Anycast and BGP: How AdGuard DNS serves millions of queries
AdGuard DNS started as a pet project of ours, as a non-commercial addition to the ad blocker. But over time it has grown into a serious standalone product and has accumulated a great number of users around the world. It currently handles more than 1 million requests per second, and that rate is growing every day.
Originally AdGuard DNS operated as a single server. Once the number of users started to grow higher, we encountered two problems:
- One server сan no longer handle the load.
- Since clients are located all over the world, for some of them the access time to a server somewhere in Europe is unacceptably long.
In this post we will tell you how we solved these problems.
No matter where you are located in the world, AdGuard DNS will respond quickly, as if the server were near you.
But what to do when there are millions of clients around the world? Every one of them wants to connect to the closest server, but at the same time they all type into their router the same IP address you put up on your website. How to decide which client should connect to which server? There's only one solution — and it's to use anycast routing.
I will briefly explain what it is in general, trying to make it as simple as possible and using minimum obscure words.
The first thing we need to talk about is how Internet routing works, and the easiest way to do this is to use an example. Let's assume that Kenny from Colorado is trying to connect to a remote server in another city or even country.
Kenny had already done everything he could: he found out the IP address of the server he wanted to connect to and sent a data packet to it. In fact, he sent the packet to the router of his ISP.
Here's what happens next:
- Kenny's ISP's router sends a data packet to another ISP's router (to which it is directly connected by a physical cable).
- That router sends a data packet to the next router (again, via cable).
- The process continues until the data packet reaches the router to which the target server is connected.
It looks quite simple, but there is one non-obvious point. The entire Internet is a huge network of interconnected servers, routers, and other stuff.

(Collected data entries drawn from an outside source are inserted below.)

First-principles data

Calculations on Al2CsF7 (space group Cmcm, #63) (compare: mixture) with RPBE yield a volume in RPBE of 16.00 Å³ per atom and a formation energy in RPBE of -3.285 eV per atom.
Calculations on calcium metatantalate (CaTa2O6) (space group Pmc2_1, #26) (compare: structure) with RPBE yield a volume in RPBE of 13.62 Å³ per atom and a formation energy in RPBE of -2.829 eV per atom. Measurements on CaTa2O6 (Pnma) find a volume of 12.41 Å³/atom (diffraction).
Calculations on V4C2N (space group P4122) (compare: mixture) with RPBE yield a volume in RPBE of 10.16 Å³ per atom and a formation energy in RPBE of -0.632 eV per atom.
With RPBE, we obtain for SrCu2GeSe4 (space group Ama2) (compare: mixture) a volume in RPBE of 25.73 Å³ per atom and a formation energy in RPBE of -0.652 eV per atom.
Calculations on Pt2C2O2Cl3 (space group Cm, #8) (compare: mixture) with RPBE yield a volume in RPBE of 33.71 Å³ per atom and a formation energy in RPBE of -0.578 eV per atom.
Calculations on double perovskite Ba2ScNbO6 (space group Fm-3m) (compare: mixture) with RPBE yield a volume in RPBE of 14.61 Å³ per atom and a formation energy in RPBE of -2.928 eV per atom.
With RPBE, we obtain for GaBiO3 (space group Cm, #8) (compare: mixture) a volume in RPBE of 14.38 Å³ per atom and a formation energy in RPBE of -1.340 eV per atom.
Calculations on TiBe2La2O7 (space group P-42_1m, #113) (compare: mixture) with RPBE yield a volume in RPBE of 12.97 Å³ per atom and a formation energy in RPBE of -3.001 eV per atom.
Calculations on lithium hydroxide (LiOH) (space group P4/nmm, #129) (compare: structure) with RPBE yield a volume in RPBE of 11.91 Å³ per atom and a formation energy in RPBE of -1.469 eV per atom. Experimentally, it has a volume of 9.08 Å³/atom (diffraction) and a formation enthalpy of -487.6 kJ/mol, or -1.685 eV/atom (SnO type, 298 K).
Calculations on AlBN2 (space group P2_1/c, #14) (compare: mixture) with RPBE yield a volume in RPBE of 10.05 Å³ per atom and a formation energy in RPBE of -1.012 eV per atom.
Calculations on MnCuF4 (space group I4/mcm, #140) (compare: mixture) with RPBE yield a volume in RPBE of 12.33 Å³ per atom, a formation energy in RPBE of -1.863 eV per atom and a largest moment on an atom in RPBE of 4.34 μB.
Calculations on Li4Ni3GaGe2 (space group R3m) (compare: mixture) with RPBE yield a volume in RPBE of 13.23 Å³ per atom and a formation energy in RPBE of -0.348 eV per atom.
With RPBE, we obtain for alpha-sodium hydroxide (compare: structure) a volume in RPBE of 14.84 Å³ per atom and a formation energy in RPBE of -1.234 eV per atom. Experiment gives NaOH (Cmcm) a formation enthalpy of -426.6 kJ/mol (α, 298 K). Experiment gives NaOH (P21/m) a volume of 10.98 Å³/atom (diffraction).
With RPBE, we obtain for Hf3Ta2Ge3C (space group P63/mcm) (compare: elements) a volume in RPBE of 16.62 Å³ per atom and a formation energy in RPBE of -0.677 eV per atom.
Calculations on LaPt4Cd (space group F-43m) (compare: mixture) with RPBE yield a volume in RPBE of 19.62 Å³ per atom and a formation energy in RPBE of -0.824 eV per atom.
With RPBE, we obtain for tantalum dioxide (TaO2) (space group P2_1/c, #14) (compare: mixture) a volume in RPBE of 12.13 Å³ per atom and a formation energy in RPBE of -2.410 eV per atom. Experiment gives TaO2 (I41/a) a volume of 11.31 Å³/atom (diffraction).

Those servers belong to different Internet service providers that supply the Internet connection to end users. And Kenny's ISP is connected to more than one other ISP (we also call such connected ISPs "BGP peers"). How can it find out which of them to hand over the data package to?
It works as follows:
- The router attached to the target server informs all neighboring routers (its BGP peers) that it is "responsible" for all IP addresses with a certain prefix. These addresses include the IP address of the target server. The BGP protocol (Border Gateway Protocol) is used to transmit this information.
- Those neighboring routers broadcast this information further to the other routers to which they are connected.
- Finally, Kenny's router receives information about all the routes that can be used to reach the target server.
- Selecting a particular route is done in a very simple way: the route with the least number of routers involved should be chosen.
Note that I simplify things to make the description more comprehendable. The actual information exchange takes place between so-called autonomous systems, which within themselves may also pass traffic through a bunch of routers. Each autonomous system is a collection of IP addresses and routers, usually managed by the same organization (e.g. an ISP).
Okay, we got the routing figured out. So how does that help us? What is anycast anyway? Let's imagine a situation in which many routers around the world say the same thing to their neighbors: "Hey, I am responsible for all IP addresses with this prefix". As in the previous example, this information eventually reaches Kenny's router.
And this router chooses the shortest route possible for Kenny's packet.
This mechanism is called anycast routing and this is what we use in AdGuard DNS to make sure that the nearest server responds to you.
Drawbacks of anycast
Anycast is a good solution, but unfortunately not an ideal one. The point is that the shortest route does not mean the fastest connection, because only the number of "hops" in the chain is taken into account, but not the quality of each "hop". But even in this case, the BGP protocol allows us to influence the routes within certain limits. For example, we can "artificially" make a certain route longer.
Take the diagram above as an example. Kenny connected to the server in Miami because the route there was shorter, but in fact his connection would have worked much faster had he connected to the server in Amsterdam. Can we do something about it? The answer is "maybe" since it depends on what kinds of customization are provided by the autonomous systems we are "connected" to.
Many autonomous systems allow the use of so-called "BGP communities" for flexible routing setup. Basically, a "BGP community" is a kind of label that is transmitted along with the route information. Based on this label, the router receiving the route can artificially lengthen the route or get rid of the route altogether.
Let's try to use a "BGP community" so that Kenny's traffic will take a faster rather than shorter route.
In this example we are lucky enough: the ISPs on the path to Kenny have allowed us to use BGP communities that "nullify" the route to the Kenny ISP — meaning that Kenny's router won't learn about such route at all.
Thanks to that, Kenny's ISP has not learned about routes to Miami and Singapore and therefore we've achieved our desired goal and managed to fix the routes so that the traffic went to Amsterdam.
Unfortunately, in real life it is not so simple:
- Not all providers allow using BGP communities for flexible configuration.
- Sometimes we have to contact the ISPs directly to find out if such a configuration is available, because this information is not published or buried in the depths of websites.
- Finally, BGP communities do not always provide enough flexibility to achieve everything we need.
There is no one-size-fits-all solution and proper routing is a constant work in progress, which we continue to do.